(GIVEN PASSAGE Opens)

CODEWITHSUNDEEP
pythonpandascalendartimedeltapython-dateutil
scls
scls

Reputation: 17607

Add one month to a given date (rounded day after) with Python

I'd like to add one month to a given date

import datetime
dt = datetime.datetime(year=2014, month=5, day=2)

so I should get

datetime.datetime(year=2014, month=6, day=2)

but with

dt = datetime.datetime(year=2015, month=1, day=31)

I should get

datetime.datetime(year=2015, month=3, day=1)

because there is no 2015-02-31 (and I want my result being round one day after)

Some months have 31 days, some other 30, some 29, some 28 !

so adding a datetime.timedelta is probably not a good manner of doing (because we don't know the number of days to add)

(GIVEN PASSAGE Closes)

**GOAL OF THE EXERCISE**
Using the forum post about adding one month to a date in Python, explain in one or two sentences why its writer thinks that adding a datetime.timedelta is probably not a good approach.

(RECORDS SHOWN Opens)

Simulation summary

tetragonal CaMoO4 [I4_1/a, #88], (001) surface plane, 8.3 Å thick | r2SCAN | electron affinity 4.0 eV
HfTiN2Cl2 [P21/m], sheet, 2 layers | MACE-MPA-0+D3(BJ) (machine-learned potential) | cleavage energy 0.3 J/m2
tetragonal BeZnO2 [I-42d, #122], (110) surface plane, 7.6 Å thick | PBE | ionization energy 6.2 eV
tetragonal BaCdPF [P4/nmm, #129], (100) surface plane, 8.7 Å thick | r2SCAN | electron affinity 2.3 eV
GeSi3O8 [C2], Al substituting for Si (site 2 of 2), 1 in 6 | PBEsol | lattice constant a 7.251 Å | lattice constant b 7.244 Å | lattice constant c 7.057 Å | mean distance from the doped site to its 4 nearest neighbours 1.737 Å | change in volume per atom 4.611 %
monoclinic GaAlO3, (100) surface plane, 5.8 Å thick | RPBE | ionization energy 6.6 eV
MgCdF4 [Cmmm], (100) surface, 10.4 Å film | PBEsol | mean distance to the nearest neighbour 2.029 Å | distance between the film's outermost nuclei 9.904 Å | shortest distance between two atoms 1.922 Å
SnSSe [P3m1], sheet, 2 layers | BLYP+D3 | calculated smallest direct gap 1.065 eV
β-Zr2N2S | PBEsol | lattice constant a 3.594 Å | lattice constant c 12.71 Å; vs experimental value: a = 3.611, c = 12.818 Å (diffraction)
SnCa3Hf4O12 [Im-3] | SevenNet-l3i5 (machine-learned potential) | shear modulus (Hill average) 83.29 GPa | Young's modulus (Hill average) 214.3 GPa | elastic constant C11 287.1 GPa | elastic constant C12 107.1 GPa | elastic constant C44 79.10 GPa | highest zone-centre vibration of the computed cell 739.8 cm⁻¹
monoclinic TiS3 [P2_1/m, #11] | r2SCAN+D3(BJ) | calculated band gap 0.5 eV; vs experimental value: optical gap 1.07 eV (at an unstated temperature, from the photocurrent's spectrum, on interconnected ribbons)
tetragonal Cs2SnBr2I4 [I4/mmm, #139], (101) surface plane, 6.8 Å thick | PBE | mean distance to the nearest neighbour 3.014 Å | distance between the film's outermost nuclei 3.499 Å | shortest distance between two atoms 2.690 Å
trigonal Pt2Al3 [P-3m1, #164] | vdW-DF-cx | density of states within about 0.2 eV of the Fermi level 0.172 states/eV per atom
rock-salt ZnO [Fm-3m], (110) surface, 10.7 Å film | PW91 | calculated band gap 0.0 eV; vs experimental value: bulk ZnO (P63mc): band gap 3.37 eV (powder, 10 K, photoluminescence)
2H-WS2 [P63/mmc], sheet, 1 layer | r2SCAN | calculated band gap 2.0 eV; vs experimental value: WS2 (P63/mmc): band gap 2.19 eV (film, 2 layers, UPS and inverse photoemission)
trigonal Al3P2As [P3m1, #156] | PBEsol | energy of formation -0.5 eV/atom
Calculated properties

crystal  symmetry  system  theory  remark  result  measured
GaCo$_2$Fe  Fm$\bar{3}$m, no. 225  ε_[111] = +0.75%, uniaxial  r²SCAN  -  calculated E$_{gap}$ 0.0 eV  unstrained GaCo2Fe (Fm-3m): band gap = 0 eV (metallic, no gap)
Pt  R$\bar{3}$m, no. 166  -  SOGGA  without LO-TO splitting  maximum zone-center phonon frequency (no LO-TO splitting) 172 cm-1  -
HgLiKS$_2$  I$\bar{4}$m2, no. 119  -  PBEsol  -  elastic constant C$_{13}$ 13.76 GPa; elastic constant C$_{33}$ 46.41 GPa; elastic constant C$_{44}$ 3.96 GPa; isotropic Poisson ratio (VRH) 0.331  -
Mo$_3$HfN$_4$  I4/mmm, no. 139  at the lattice parameters of HfTi$_3$N$_4$  BEEF-vdW  -  DOS near E$_F$ (about ±0.2 eV) 0.656 states/eV per atom  -
PbSnGe$_2$  P3m1, no. 156  -  PBEsol  without LO-TO splitting  maximum zone-center phonon frequency (no LO-TO splitting) 216 cm-1  -
VCa$_5$O$_6$  C2/m, no. 12  ε_[010] = +2%, uniaxial  MVS  not the ground state  net magnetization 0.3 Bohr magnetons per atom  -
TiAl$_2$MgO$_6$  R$\bar{3}$, no. 148  -  TPSS  -  calculated E$_{gap}$ 3.4 eV  -
NiTiZr  P4/nmm, no. 129  -  PBEsol+DMFT  -  maximum dynamically screened moment of a d shell in the paramagnetic state 0.134 Bohr magnetons; maximum equal-time d-shell moment 1.658 Bohr magnetons; quasiparticle mass enhancement 1.206  -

Simulation summary

[DFT (r2SCAN)] K2La4Cu4S9 (C2/m): cell volume per atom = 24 Å³ per atom
[DFT (r2SCAN)] ordered Hf₁.₅Zr₀.₅Cu (#99): density of states at the Fermi energy including spin-orbit interaction = 0.45 per eV per atom, spin-orbit-corrected cohesive energy E_coh = 5.39 eV atom⁻¹
[DFT (r2SCAN)] Li₂CdSiS₄ (#82): distance to the convex hull = 11 meV atom⁻¹, E_coh = 3.72 eV atom⁻¹, density ρ = 2.81 g/cm3 [measured: Li2CdSiS4 (orthorhombic, Pmn21): density = 2.88 g/cm³ (X-ray density)]
[DFT (r2SCAN)] Zr₂RhAl₃ (#194): 4d orbital population per Zr atom (occupied states) = 3.0, EF-referenced center of mass of the occupied Zr 4d partial DOS = -1.83 eV, 4d orbital population per Rh atom (occupied states) = 8.4, EF-referenced center of mass of the occupied Rh 4d partial DOS = -2.86 eV, 3p orbital population per Al atom (occupied states) = 2.3, EF-referenced center of mass of the occupied Al 3p partial DOS = -3.25 eV
[r²SCAN+rVV10] La₆PtAs₂ (#189): density of states at the Fermi energy including spin-orbit interaction = 0.79 per eV per atom
[r²SCAN+U] AgCr2O6 (P-1): stiffness coefficient c24 = -1.3 GPa, stiffness coefficient c25 = -1.9 GPa, stiffness coefficient c26 = 5.4 GPa, stiffness coefficient c34 = 0.2 GPa, stiffness coefficient c35 = 5.6 GPa, stiffness coefficient c36 = -0.2 GPa
[r²SCAN+rVV10] Cs₂NpSe₄ (#139): first-neighbor distance r(Np–Se) = 2.61 Å, first-neighbor distance r(Cs–Se) = 3.65 Å
[r²SCAN shifted to the HSE06 gap] HfTiO4 (I41/a): ordinary index no at 589 nm (E ⊥ c) = 2.31, refractive index nc at 589 nm = 2.14 [measured: HfTiO4 (orthorhombic, Pbcn): refractive index = 2.2 (film, at 550 nm, annealed, XPS Hf:Ti 0.38:0.62), refractive index = 2.08 (film, at 550 nm, as deposited, XPS Hf:Ti 0.48:0.52)]
[r²SCAN+U] Co₂GeF₈ (#2): absolute value of the nuclear quadrupole coupling constant of germanium = 11.3 MHz, position of the highest-frequency peak in the germanium NQR spectrum = 1.87 MHz
[r²SCAN+rVV10] Sr₂AgBi (#123): 4d orbital population per Ag atom (occupied states) = 9.9, EF-referenced center of mass of the occupied Ag 4d partial DOS = -4.62 eV, 6s orbital population per Bi atom (occupied states) = 1.9, EF-referenced center of mass of the occupied Bi 6s partial DOS = -10.50 eV, 6p orbital population per Bi atom (occupied states) = 4.7, EF-referenced center of mass of the occupied Bi 6p partial DOS = -1.86 eV
[DFT (r2SCAN)] CrMnFe₂N (#123): ρλ figure of merit along the worst transport axis = 12.6 ×10⁻¹⁶ Ω m², current spin polarization = 17 %
[DFT (r2SCAN)] Rh4PdPt2 (R-3m): ρλ figure of merit along the worst transport axis = 6.22 ×10⁻¹⁶ Ω m², current spin polarization = -9 %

At the HSE06 on r2SCAN geometries level, an O atom (bonded to 3 In; 3.40 Å from the defect) at interstitial H (charge -1; as a hydroxyl; nearest metals In at 2.5 Å, Zn at 2.5 Å, In at 2.8 Å, Ga at 2.9 Å and In at 3.0 Å) in InGaZnO4 in a low-density amorphous state at 4.75 g/cm³ (remark: such values missed their lab check; a learned potential made the glass; metals trap two of the electrons, and in HSE06 such forms are almost never as stable as charge +1) shows a ¹⁷O quadrupole coupling constant (C_Q) of 5.80 MHz.

According to r2SCAN meta-GGA, an O atom (bonded to 3 In; 2.90 Å from the defect) at an O vacancy holding two H (charge +2; as one H on metal and a hydroxyl; the missing O was bonded to 1 In, 2 Ga and 1 Zn; nearest metals Ga at 1.7 Å, Ga at 2.2 Å, In at 2.4 Å, Zn at 2.5 Å and Zn at 3.6 Å) in In-Ga-Zn oxide (amorphous, 1:2:1 metal atomic ratio) (remark: such values missed their lab check; a learned potential made the glass) has a ¹⁷O quadrupole coupling constant (C_Q) of 5.55 MHz and a quadrupolar asymmetry of 0.06.

At the HSE06 on r2SCAN geometries level, an O atom (bonded to 1 In and 2 Ga; 3.57 Å from the defect) at an O vacancy holding one H (charge +1; as H on metal; the missing O was bonded to 2 In and 2 Ga; nearest metals Ga at 1.8 Å, Ga at 2.2 Å, In at 2.3 Å, In at 2.7 Å and Ga at 3.5 Å) in amorphous indium-gallium oxide (1:2 In:Ga) (remark: such values missed their lab check; a learned potential made the glass; includes a lasting rearrangement of the glass) shows a ¹⁷O quadrupole coupling constant (C_Q) of 5.35 MHz.

At the HSE06 on r2SCAN geometries level, an O atom (bonded to 2 In and 1 Ga; to 3 In and 1 Ga without the defect; 3.40 Å from the defect) at an O vacancy holding two H (charge +2; as one H on metal and a hydroxyl; the missing O was bonded to 2 Ga and 1 Zn; nearest metals Ga at 1.8 Å, Ga at 1.9 Å, Zn at 2.1 Å, Ga at 2.5 Å and Ga at 3.7 Å) in In-Ga-Zn oxide (amorphous, 2:1:1 metal atomic ratio) (remark: such values missed their lab check; a learned potential made the glass) shows a ¹⁷O quadrupole coupling constant (C_Q) of -4.34 MHz.

At the LAK on r2SCAN geometries level, an O atom (bonded to 1 In and 2 Ga at 1.84 to 2.18 Å) (the lower in coupling of 2 such) in In-Ga-Zn oxide (amorphous, 2:3:1 metal atomic ratio) (pristine structure from quench run 2) (remark: such values missed their lab check; a learned potential made the glass) shows a ¹⁷O quadrupole coupling constant (C_Q) of 4.79 MHz.

At the HSE06 on r2SCAN geometries level, an O atom (bonded to 3 Ga; 3.93 Å from the defect) at interstitial H (charge -1; as a hydroxyl; nearest metals Ga at 2.3 Å, Zn at 2.8 Å, Ga at 3.0 Å, Ga at 3.1 Å and Ga at 3.1 Å) in amorphous gallium-zinc oxide (5:1 Ga:Zn) (remark: such values missed their lab check; a learned potential made the glass; metals trap two of the electrons, and in HSE06 such forms are almost never as stable as charge +1) shows a ¹⁷O quadrupole coupling constant (C_Q) of 5.64 MHz.

At the r2SCAN meta-GGA level, an O atom (bonded to 2 In and 1 Ga at 1.83 to 2.18 Å) in amorphous In-Ga-Zn oxide (In:Ga:Zn = 3:1:1) (defect-free, quenched sample 2) (remark: such values missed their lab check; a learned potential made the glass) shows a ¹⁷O quadrupole coupling constant (C_Q) of 3.75 MHz and a quadrupolar asymmetry of 0.56.

According to r2SCAN with semicore states, an O atom (bonded to 1 In, 1 Ga and 2 Zn at 1.93 to 2.13 Å) in In-Ga-Zn oxide (amorphous, 1:3:6 metal atomic ratio) (pristine structure from quench run 3) (remark: such values missed their lab check; a learned potential made the glass) has a ¹⁷O quadrupole coupling constant (C_Q) of 2.46 MHz.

(RECORDS SHOWN Closes)

**REPLY**
Months differ in length, with some having 31 days and others 30, 29 or 28. The number of days to add is therefore not known.